▸ DOCUMENT SECTION:
-.-.-

Brookings Fishing Charters is right across from the launch ramp boat lot and is both office and tackle store. After we paid up, it was a short drive to D Dock where the Miss Brooke, a 29-foot Kingfisher aluminum with twin 150 outboards, was tied up and Andy and Michael McGahan were ready to go at 6 a.m.

“It’s a little windy and bumpy this morning but it is going to lay down all day,” said Martin as he steered for the St. George Reef Lighthouse. As we neared and the spire came into view, as well as islands and basaltic outcroppings, he also told the story of the hundreds who died in a shipwreck just after the Civil War, resulting in the construction of the costliest lighthouse ever built in US waters.

A CHUNKY LIGHTHOUSE LING grabbed hold of a small rockfish that bit the small grub on the top hook of Patrick Bird’s rig.

Wind with current meant a quick drift despite the braking of the kicker motor, so even in the shallow water it was hard to feel the bottom. Some heavier heads induced a steady inpouring of beefy black rockfish to come aboard. Then Steve Holland caught the first lingcod of the morning, followed quickly by Paul Freese. Both sported the blueish tint occasionally seen on lings.

-.-.-

▸ TASK INSTRUCTIONS:
According to the fishing trip account, who caught the first lingcod of the morning?

-.-.-

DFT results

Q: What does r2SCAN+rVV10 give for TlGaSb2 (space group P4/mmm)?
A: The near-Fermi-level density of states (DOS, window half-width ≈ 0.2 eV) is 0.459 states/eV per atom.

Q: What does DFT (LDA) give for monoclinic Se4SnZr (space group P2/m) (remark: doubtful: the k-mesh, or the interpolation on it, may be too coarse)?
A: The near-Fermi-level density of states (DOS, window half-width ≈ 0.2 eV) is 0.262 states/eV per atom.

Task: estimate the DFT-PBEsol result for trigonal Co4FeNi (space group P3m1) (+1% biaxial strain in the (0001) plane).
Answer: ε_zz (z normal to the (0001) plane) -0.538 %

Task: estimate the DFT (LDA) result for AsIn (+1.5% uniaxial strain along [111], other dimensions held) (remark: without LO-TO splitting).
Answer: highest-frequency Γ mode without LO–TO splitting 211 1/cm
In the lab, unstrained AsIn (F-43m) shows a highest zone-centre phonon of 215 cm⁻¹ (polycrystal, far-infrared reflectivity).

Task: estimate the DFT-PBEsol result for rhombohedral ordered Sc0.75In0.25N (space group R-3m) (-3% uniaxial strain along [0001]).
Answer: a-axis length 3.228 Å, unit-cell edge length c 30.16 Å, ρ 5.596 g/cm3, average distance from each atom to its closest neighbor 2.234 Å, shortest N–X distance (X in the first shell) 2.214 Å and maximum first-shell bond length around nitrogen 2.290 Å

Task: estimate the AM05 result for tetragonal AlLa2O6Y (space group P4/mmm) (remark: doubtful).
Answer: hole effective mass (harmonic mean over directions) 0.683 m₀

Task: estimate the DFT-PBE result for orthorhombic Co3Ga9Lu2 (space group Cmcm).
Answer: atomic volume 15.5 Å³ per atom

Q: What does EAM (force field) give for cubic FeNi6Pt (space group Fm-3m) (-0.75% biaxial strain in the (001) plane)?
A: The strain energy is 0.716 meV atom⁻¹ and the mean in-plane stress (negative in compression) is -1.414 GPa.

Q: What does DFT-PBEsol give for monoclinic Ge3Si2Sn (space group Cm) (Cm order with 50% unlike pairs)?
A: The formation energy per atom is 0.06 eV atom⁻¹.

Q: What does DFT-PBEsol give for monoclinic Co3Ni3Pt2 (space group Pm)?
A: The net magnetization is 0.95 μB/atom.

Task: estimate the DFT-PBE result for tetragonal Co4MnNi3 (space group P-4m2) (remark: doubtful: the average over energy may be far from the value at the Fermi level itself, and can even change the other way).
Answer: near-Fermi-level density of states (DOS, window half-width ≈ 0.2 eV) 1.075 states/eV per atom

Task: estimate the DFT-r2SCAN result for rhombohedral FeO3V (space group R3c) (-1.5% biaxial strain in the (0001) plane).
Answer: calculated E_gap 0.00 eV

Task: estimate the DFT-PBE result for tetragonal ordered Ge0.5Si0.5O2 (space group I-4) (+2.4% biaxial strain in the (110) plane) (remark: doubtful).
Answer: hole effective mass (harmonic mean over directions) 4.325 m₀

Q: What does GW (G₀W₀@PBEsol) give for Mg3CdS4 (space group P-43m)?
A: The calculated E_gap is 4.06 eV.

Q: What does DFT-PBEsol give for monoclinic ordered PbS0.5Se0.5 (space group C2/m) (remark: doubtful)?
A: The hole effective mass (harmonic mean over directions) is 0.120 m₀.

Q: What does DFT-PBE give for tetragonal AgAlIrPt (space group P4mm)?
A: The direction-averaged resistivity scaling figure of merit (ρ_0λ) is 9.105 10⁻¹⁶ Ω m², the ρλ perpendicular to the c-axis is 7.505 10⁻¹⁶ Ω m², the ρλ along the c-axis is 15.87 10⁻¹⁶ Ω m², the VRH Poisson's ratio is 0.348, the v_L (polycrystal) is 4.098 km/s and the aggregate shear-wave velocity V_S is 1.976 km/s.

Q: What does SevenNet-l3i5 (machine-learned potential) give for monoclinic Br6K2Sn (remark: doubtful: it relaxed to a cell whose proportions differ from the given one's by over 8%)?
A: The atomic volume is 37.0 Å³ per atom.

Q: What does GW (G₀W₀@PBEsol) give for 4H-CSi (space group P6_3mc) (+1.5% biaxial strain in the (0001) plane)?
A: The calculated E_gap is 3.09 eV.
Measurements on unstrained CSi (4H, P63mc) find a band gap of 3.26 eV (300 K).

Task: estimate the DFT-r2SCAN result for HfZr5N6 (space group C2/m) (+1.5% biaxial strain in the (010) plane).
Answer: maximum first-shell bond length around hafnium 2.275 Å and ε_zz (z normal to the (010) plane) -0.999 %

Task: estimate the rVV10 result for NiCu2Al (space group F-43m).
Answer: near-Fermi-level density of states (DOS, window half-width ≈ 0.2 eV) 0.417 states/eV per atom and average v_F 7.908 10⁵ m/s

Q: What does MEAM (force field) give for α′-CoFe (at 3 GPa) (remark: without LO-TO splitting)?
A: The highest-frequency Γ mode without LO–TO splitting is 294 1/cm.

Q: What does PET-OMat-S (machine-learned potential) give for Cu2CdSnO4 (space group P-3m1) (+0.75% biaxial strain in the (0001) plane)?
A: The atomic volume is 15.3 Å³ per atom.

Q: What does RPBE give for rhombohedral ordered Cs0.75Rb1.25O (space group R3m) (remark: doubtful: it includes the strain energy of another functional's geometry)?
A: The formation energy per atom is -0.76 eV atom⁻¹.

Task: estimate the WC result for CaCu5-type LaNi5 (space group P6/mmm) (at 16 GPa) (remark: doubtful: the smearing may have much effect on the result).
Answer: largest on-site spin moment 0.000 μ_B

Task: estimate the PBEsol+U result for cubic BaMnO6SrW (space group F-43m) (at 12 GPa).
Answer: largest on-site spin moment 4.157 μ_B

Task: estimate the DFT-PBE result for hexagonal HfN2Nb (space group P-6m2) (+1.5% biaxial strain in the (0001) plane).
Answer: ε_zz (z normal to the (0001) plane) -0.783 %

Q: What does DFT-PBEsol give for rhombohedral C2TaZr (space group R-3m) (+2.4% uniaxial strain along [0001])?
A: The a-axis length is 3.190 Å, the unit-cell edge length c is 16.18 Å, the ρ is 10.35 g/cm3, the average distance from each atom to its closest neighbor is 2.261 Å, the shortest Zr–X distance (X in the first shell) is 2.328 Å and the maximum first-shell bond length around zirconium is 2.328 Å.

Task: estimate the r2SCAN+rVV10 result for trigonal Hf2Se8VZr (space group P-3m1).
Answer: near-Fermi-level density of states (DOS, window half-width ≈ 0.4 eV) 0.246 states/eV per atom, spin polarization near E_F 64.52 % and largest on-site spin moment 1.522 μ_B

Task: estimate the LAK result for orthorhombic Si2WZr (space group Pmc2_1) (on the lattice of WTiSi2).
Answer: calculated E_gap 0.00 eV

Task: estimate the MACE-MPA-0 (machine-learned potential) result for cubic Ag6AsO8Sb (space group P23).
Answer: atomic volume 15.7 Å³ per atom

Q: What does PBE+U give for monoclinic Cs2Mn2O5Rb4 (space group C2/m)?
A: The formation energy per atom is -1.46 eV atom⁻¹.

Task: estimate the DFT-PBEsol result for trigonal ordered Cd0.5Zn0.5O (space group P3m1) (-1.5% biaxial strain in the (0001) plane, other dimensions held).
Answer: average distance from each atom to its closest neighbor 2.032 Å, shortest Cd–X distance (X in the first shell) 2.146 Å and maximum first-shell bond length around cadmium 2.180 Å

-.-.-

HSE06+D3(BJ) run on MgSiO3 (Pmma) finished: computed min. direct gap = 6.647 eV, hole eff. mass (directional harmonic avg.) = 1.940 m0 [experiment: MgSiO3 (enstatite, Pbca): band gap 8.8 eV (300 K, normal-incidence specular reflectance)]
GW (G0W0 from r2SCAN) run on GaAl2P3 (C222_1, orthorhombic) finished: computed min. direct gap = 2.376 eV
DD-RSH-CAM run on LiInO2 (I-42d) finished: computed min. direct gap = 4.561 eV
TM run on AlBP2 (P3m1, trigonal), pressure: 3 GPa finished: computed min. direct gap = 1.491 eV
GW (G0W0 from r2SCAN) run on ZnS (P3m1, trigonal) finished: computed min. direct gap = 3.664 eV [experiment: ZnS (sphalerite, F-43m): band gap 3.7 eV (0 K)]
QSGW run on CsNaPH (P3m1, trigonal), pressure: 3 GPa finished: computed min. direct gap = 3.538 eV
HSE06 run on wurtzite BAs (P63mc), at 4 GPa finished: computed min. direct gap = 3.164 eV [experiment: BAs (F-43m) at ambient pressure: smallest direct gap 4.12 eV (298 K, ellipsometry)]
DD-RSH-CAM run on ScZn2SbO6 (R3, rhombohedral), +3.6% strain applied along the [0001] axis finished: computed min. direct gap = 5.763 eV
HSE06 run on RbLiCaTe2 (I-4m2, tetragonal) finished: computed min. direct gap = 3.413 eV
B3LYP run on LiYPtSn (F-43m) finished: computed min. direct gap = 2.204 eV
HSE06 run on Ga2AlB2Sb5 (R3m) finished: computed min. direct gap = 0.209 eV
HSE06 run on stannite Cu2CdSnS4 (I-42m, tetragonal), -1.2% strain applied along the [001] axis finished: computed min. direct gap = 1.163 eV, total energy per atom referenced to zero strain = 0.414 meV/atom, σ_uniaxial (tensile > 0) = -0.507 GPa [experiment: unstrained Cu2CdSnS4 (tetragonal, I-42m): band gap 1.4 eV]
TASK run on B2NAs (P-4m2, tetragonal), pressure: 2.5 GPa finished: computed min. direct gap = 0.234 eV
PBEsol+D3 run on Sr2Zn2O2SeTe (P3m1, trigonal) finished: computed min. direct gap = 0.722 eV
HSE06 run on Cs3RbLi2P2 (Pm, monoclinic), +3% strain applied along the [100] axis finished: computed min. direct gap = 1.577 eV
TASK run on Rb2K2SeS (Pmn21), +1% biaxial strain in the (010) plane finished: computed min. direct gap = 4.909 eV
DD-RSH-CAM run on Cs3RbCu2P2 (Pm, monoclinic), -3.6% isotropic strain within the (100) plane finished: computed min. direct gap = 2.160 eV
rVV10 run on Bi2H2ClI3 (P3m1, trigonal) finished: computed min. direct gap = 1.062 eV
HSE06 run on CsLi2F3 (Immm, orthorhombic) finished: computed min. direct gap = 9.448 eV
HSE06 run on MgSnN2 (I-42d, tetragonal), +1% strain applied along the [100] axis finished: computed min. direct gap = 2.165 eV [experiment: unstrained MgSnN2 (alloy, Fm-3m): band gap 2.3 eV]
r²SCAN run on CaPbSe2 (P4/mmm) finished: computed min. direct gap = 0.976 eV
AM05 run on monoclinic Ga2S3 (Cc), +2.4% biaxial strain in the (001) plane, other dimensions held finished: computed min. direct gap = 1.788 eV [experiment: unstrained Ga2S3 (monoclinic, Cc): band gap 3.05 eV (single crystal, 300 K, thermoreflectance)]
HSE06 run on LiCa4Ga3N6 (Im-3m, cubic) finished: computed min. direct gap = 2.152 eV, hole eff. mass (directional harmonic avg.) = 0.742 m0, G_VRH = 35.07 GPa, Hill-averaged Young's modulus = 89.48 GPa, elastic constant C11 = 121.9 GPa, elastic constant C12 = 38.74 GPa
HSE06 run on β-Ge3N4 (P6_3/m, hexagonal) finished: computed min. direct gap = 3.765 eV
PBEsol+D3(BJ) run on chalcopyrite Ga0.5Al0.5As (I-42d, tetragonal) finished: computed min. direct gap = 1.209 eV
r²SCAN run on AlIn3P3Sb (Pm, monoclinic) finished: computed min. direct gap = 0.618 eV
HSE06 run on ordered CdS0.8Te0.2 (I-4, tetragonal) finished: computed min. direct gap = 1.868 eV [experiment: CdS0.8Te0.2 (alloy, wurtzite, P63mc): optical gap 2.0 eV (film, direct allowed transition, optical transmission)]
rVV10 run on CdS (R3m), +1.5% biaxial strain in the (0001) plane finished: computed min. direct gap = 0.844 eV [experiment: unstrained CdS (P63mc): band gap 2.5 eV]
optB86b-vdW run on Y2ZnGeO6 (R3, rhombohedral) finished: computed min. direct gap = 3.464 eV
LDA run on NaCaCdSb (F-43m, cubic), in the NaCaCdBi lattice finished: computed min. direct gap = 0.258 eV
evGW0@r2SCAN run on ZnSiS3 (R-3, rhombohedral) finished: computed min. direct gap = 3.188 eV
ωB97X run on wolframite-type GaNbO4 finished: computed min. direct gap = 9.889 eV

-.-.-

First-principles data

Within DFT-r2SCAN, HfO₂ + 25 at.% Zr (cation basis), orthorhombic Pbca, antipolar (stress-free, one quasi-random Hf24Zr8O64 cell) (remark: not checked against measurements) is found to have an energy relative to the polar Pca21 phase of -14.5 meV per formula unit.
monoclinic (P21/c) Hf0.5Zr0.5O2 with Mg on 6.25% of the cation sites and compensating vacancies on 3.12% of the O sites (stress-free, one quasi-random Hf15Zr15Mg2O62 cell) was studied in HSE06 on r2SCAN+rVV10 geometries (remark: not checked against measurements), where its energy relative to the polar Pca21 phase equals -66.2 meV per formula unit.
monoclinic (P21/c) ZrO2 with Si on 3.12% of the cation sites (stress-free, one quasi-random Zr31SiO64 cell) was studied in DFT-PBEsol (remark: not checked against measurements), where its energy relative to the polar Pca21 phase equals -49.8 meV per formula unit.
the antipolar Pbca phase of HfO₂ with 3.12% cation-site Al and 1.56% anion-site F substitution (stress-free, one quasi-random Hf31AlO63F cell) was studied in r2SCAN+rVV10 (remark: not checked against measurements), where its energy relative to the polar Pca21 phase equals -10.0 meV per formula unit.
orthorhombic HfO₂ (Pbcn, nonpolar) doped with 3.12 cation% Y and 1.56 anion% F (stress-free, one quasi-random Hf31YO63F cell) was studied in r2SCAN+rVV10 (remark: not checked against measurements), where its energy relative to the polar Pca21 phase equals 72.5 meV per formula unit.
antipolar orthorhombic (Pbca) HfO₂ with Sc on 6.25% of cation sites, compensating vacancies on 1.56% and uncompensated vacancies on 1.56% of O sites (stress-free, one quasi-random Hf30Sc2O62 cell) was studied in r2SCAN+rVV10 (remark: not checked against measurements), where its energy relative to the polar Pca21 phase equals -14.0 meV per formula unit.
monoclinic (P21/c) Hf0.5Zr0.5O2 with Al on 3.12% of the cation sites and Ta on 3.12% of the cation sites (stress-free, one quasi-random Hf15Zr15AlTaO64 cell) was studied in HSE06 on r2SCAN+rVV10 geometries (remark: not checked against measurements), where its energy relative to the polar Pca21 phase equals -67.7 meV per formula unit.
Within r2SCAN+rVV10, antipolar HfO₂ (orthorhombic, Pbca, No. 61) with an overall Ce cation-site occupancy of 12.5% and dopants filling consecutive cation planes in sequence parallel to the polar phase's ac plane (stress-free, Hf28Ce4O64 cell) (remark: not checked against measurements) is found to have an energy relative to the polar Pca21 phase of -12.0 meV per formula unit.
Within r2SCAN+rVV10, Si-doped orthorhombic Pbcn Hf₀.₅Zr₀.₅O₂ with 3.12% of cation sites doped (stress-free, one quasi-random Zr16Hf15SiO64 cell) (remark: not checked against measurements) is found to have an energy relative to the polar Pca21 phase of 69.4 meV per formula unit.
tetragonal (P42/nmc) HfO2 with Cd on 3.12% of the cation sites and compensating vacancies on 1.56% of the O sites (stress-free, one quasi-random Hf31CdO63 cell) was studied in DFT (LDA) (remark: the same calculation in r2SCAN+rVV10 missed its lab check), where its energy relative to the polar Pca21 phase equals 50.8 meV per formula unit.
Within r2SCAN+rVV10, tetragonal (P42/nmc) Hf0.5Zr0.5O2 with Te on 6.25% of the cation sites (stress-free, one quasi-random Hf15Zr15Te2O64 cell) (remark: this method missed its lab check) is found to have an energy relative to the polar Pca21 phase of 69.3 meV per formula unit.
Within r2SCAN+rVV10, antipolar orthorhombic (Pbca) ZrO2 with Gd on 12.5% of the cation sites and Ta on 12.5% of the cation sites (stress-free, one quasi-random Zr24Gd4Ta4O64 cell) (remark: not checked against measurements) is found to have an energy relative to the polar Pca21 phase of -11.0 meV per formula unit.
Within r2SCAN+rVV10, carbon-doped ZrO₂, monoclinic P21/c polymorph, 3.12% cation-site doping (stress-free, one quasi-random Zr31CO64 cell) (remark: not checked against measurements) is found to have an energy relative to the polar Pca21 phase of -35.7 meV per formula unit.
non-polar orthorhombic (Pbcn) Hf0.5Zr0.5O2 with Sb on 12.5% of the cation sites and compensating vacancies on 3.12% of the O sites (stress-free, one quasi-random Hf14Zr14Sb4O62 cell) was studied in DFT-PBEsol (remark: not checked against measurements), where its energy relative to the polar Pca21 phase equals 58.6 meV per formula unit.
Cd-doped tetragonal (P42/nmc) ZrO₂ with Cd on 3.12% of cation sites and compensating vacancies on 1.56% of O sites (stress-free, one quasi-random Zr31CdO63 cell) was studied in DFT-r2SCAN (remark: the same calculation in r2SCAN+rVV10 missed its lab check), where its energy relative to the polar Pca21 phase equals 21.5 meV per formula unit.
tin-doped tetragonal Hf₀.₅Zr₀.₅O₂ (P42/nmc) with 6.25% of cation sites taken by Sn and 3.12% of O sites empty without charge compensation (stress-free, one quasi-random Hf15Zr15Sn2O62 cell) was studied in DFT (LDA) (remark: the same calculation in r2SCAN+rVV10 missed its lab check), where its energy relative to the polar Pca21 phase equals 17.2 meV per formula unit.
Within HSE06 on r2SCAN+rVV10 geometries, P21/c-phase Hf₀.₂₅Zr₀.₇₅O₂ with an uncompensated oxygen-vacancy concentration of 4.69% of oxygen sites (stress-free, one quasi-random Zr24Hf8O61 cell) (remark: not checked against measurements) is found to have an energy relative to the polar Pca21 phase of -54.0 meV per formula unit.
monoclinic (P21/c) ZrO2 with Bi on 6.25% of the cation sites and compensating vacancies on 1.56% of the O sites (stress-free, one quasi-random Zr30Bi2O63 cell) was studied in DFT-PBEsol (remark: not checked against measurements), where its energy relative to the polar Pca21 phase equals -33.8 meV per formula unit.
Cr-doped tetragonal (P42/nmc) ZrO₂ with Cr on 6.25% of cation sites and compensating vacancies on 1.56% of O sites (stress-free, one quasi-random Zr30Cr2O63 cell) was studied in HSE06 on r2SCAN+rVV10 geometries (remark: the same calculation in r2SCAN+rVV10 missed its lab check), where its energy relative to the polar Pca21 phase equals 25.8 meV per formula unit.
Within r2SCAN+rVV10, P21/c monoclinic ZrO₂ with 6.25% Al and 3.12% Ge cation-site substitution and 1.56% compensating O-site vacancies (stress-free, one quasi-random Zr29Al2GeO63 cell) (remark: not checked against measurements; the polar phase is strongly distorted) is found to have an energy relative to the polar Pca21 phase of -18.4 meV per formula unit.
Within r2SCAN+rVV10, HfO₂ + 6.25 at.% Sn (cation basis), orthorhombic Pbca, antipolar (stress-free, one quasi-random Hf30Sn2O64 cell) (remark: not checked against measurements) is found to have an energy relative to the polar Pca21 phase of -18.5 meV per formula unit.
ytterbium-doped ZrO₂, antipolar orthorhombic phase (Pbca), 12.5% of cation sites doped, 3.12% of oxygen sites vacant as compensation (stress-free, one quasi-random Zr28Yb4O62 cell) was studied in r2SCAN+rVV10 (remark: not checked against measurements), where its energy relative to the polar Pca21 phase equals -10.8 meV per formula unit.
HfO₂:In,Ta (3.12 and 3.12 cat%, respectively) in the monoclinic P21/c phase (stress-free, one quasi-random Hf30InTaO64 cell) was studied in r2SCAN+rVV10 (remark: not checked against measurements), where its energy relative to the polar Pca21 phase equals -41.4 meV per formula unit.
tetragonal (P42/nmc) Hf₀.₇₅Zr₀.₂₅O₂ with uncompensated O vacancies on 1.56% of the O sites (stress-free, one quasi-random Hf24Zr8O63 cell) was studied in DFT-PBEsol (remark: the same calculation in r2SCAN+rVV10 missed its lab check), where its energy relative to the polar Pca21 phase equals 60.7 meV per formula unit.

-.-.-

▸ SOLUTION FOR THIS PROBLEM:
Steve Holland